As far as cleaning, multi piece rods will damage the crown and the bore. One piece solid rods can pick up grit, which then acts like sandpaper on any surface it comes into contact with.

My uncle has an original 1873 Winchester in 32-20, which belonged to my great grandfather. I asked him once about shooting it, to which he replied that you'd be lucky to hit a 5 gallon bucket twice at 25 yards. I inspected the rifle and found that the muzzle is egged out, and there is no rifling for the last inch or so of the barrel. Poor cleaning technique ruined the barrel and removed that last inch of rifling.

.38 Special
July 3, 2008, 06:39 PM
And of course, a key word is "proper" removal. I think one of the reasons old hands shudder a bit at the thought of removing the sideplate after every firing is that we've all see guns with buggered-up screw heads and dinged sideplates. It only takes one mistake to permanently damage a good revolver, and the more often you perform a moderately delicate operation, the worse your odds of getting away with it. I just don't understand why anyone would take that risk with a totally unnecessary practice.

TOGGLELOCK
July 3, 2008, 09:43 PM
What is this fascination with disassembly of revolvers and pistols? Believe me, I've attended the S&W Revolvers Armorer School twice.
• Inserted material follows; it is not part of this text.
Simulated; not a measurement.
{"material": "P6₃/mmc SrAgP(0001) on I4₁/a CaMoO₄(112)", "family": "junctions of semiconductors and insulators", "design": {"substrate": "CaMoO4", "film": "SrAgP", "fit": 1}, "method": "One abrupt interface between two stoichiometric slabs in vacuum, at 0 K, with the film strained to the substrate. Indices are on the axes of each space group's standard setting. Each crystal was relaxed beforehand in r²SCAN+rVV10 in VASP. The learned potential PET-MAD ranked its faces and endings, and with D3 chose the arrangement, and but for magnetic metals and some other magnets set the film's thinning and inner displacements and each slab's far face, which DFT holds as they are. r²SCAN+rVV10 in our DFT code (PAW, 480 eV, dipole correction) relaxed up to 6 Å on each side of the interface, and the same atoms of each slab alone, for up to three pairs of endings. The values are those of the pair with the highest work of separation less the cost of its two cuts, which is the potential's less what the bare slabs gain in DFT. Band edges are those of the unstrained bulk crystals in HSE06, plus any spin–orbit shift from r²SCAN in VASP, lined up by the atoms' potentials in each slab's middle, and followed to the interface along any field there.", "check_against_measurements": {"summary": "The valence offsets were compared with published measurements on 103 pairs, whatever face was measured, and the conduction offsets on 40, many of them derived from measured gaps. They were 0.91 and 0.93 eV off (root mean square). Half of the valence offsets were within 0.38 eV, but 19 missed by over 1 eV, and the worst by 3.9 eV. Sorted afterwards, those with a face that is said to be made neutral by a partly filled plane, or with a warning of a field, did no better than predicting no change, and those with a gap of over 6 eV were about 1.2 eV off. The work and the dipole are unchecked. About a fifth of the library was added after this comparison: most of its magnets,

You don't need to detail strip these S&W's. If you take off the grips and dunk the assembly in Low Odor Mineral Spirits and brush with a Paint Brush. Then lubricate the action parts. That's about all the "detailed cleaning" you need. Leave these screws and sideplates alone. The guns don't need any disassembly unless you need to replace worn parts! TOGGLELOCK

papajohn
July 4, 2008, 03:28 AM
Because we like to tinker with our toys, that's why! ;)

I used to take off the sideplates every few months to inspect and lube, now I don't bother unless the action feels gummy. I'm either smarter or lazier, take your pick!